Ed Davey and Labour are behind the recommendations but the Treasury is firmly opposed to the measure, which was ruled out earlier this year by the Chancellor, George Osborne. Instead, he wants to see gas play a big role in the UK’s energy mix “well into 2030 and beyond”.
You can argue that 2030 is a long time away , so what’s all the fuss about? They’ll reach agreement by then.
investors are wondering whether to reduce the size of their projects or to delay investment decisions
The problem is businesses need the certainty now. That’s because it takes 5 years to build a wind farm the size of Sheringham and another 10 to 15 years to recoup your investment. So those multibillion investment decisions need to be made imminently.
Ed Davey played down the rift today, saying he was confident he could win the wind-sceptics over. Others say the mixed messages coming from Government are already having a damaging effect.
One source said: “Given the lack of clarity provided by the Government to investors in the last couple of years, some investors are wondering whether to reduce the size of their projects or to delay investment decisions until they are clear about where UK energy policy is heading and what the future of renewable energy is in the UK.”

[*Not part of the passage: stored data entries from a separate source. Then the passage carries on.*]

Q: What does r2SCAN meta-GGA give for monoclinic TiHf₂NbO₈ (space group P2) (under uniaxial strain of -0.75% in the [010] direction)?
A: The magnetic moment per atom is 0.1 μB/atom.

Q: What does MACE-MPA-0 (machine-learned potential) give for monoclinic AgCrO₂ (space group C2/m) ((100)-plane biaxial strain: -2%)?
A: The average volume per atom is 12 Å³/atom.
When unstrained AgCrO2 (R-3m) is measured, the volume is 11.90 Å³/atom (diffraction).

Task: estimate the PET-OMat-S+D3(BJ) (machine-learned potential) result for trigonal ordered InTe₀.₅Se₀.₂₅S₀.₂₅ (space group P3m1).
Answer: formation energy -0.4 eV atom⁻¹

Q: What does DFT (PBEsol) give for double perovskite Ba₂ZnReO₆?
A: The maximum site-projected spin moment is 0.707 μ_B.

compound	space group	system	theory	result
Ca₄N₄Ti	P1̄	carbon replacing nitrogen, 2i site at (0.12, 0.17, 0.57), under the growth conditions most favorable for the defect	r2SCAN with HSE06 band edges	formation energy in the +1 charge state with the Fermi level at the valence band maximum 0.98 eV; formation energy in the 0 charge state with the Fermi level at the valence band maximum 1.63 eV; formation energy in the -1 charge state with the Fermi level at the valence band maximum 2.99 eV
AgAl₂CuTe₄	I4̄	(101) face, Te-terminated, with Al beneath, from the bulk band edges	HSE06	EA 3.43 eV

The clock is ticking. Mr Davey needs £100 billion worth of investment between now and the end of the decade for Britain to meet its targets. But in the absence of a stable policy environment, the jury is out as to whether or not he’ll get it.
UK offshore wind:
88 turbines at Sheringham Shoal, each with a potential capacity of 3.6MW, will supply up to 220,000 homes with clean energy.
It is the third largest offshore wind farm, after Greater Gabbard and Walney I & II.
The UK is now number one in the world for offshore wind, having overtaken Denmark in 2008.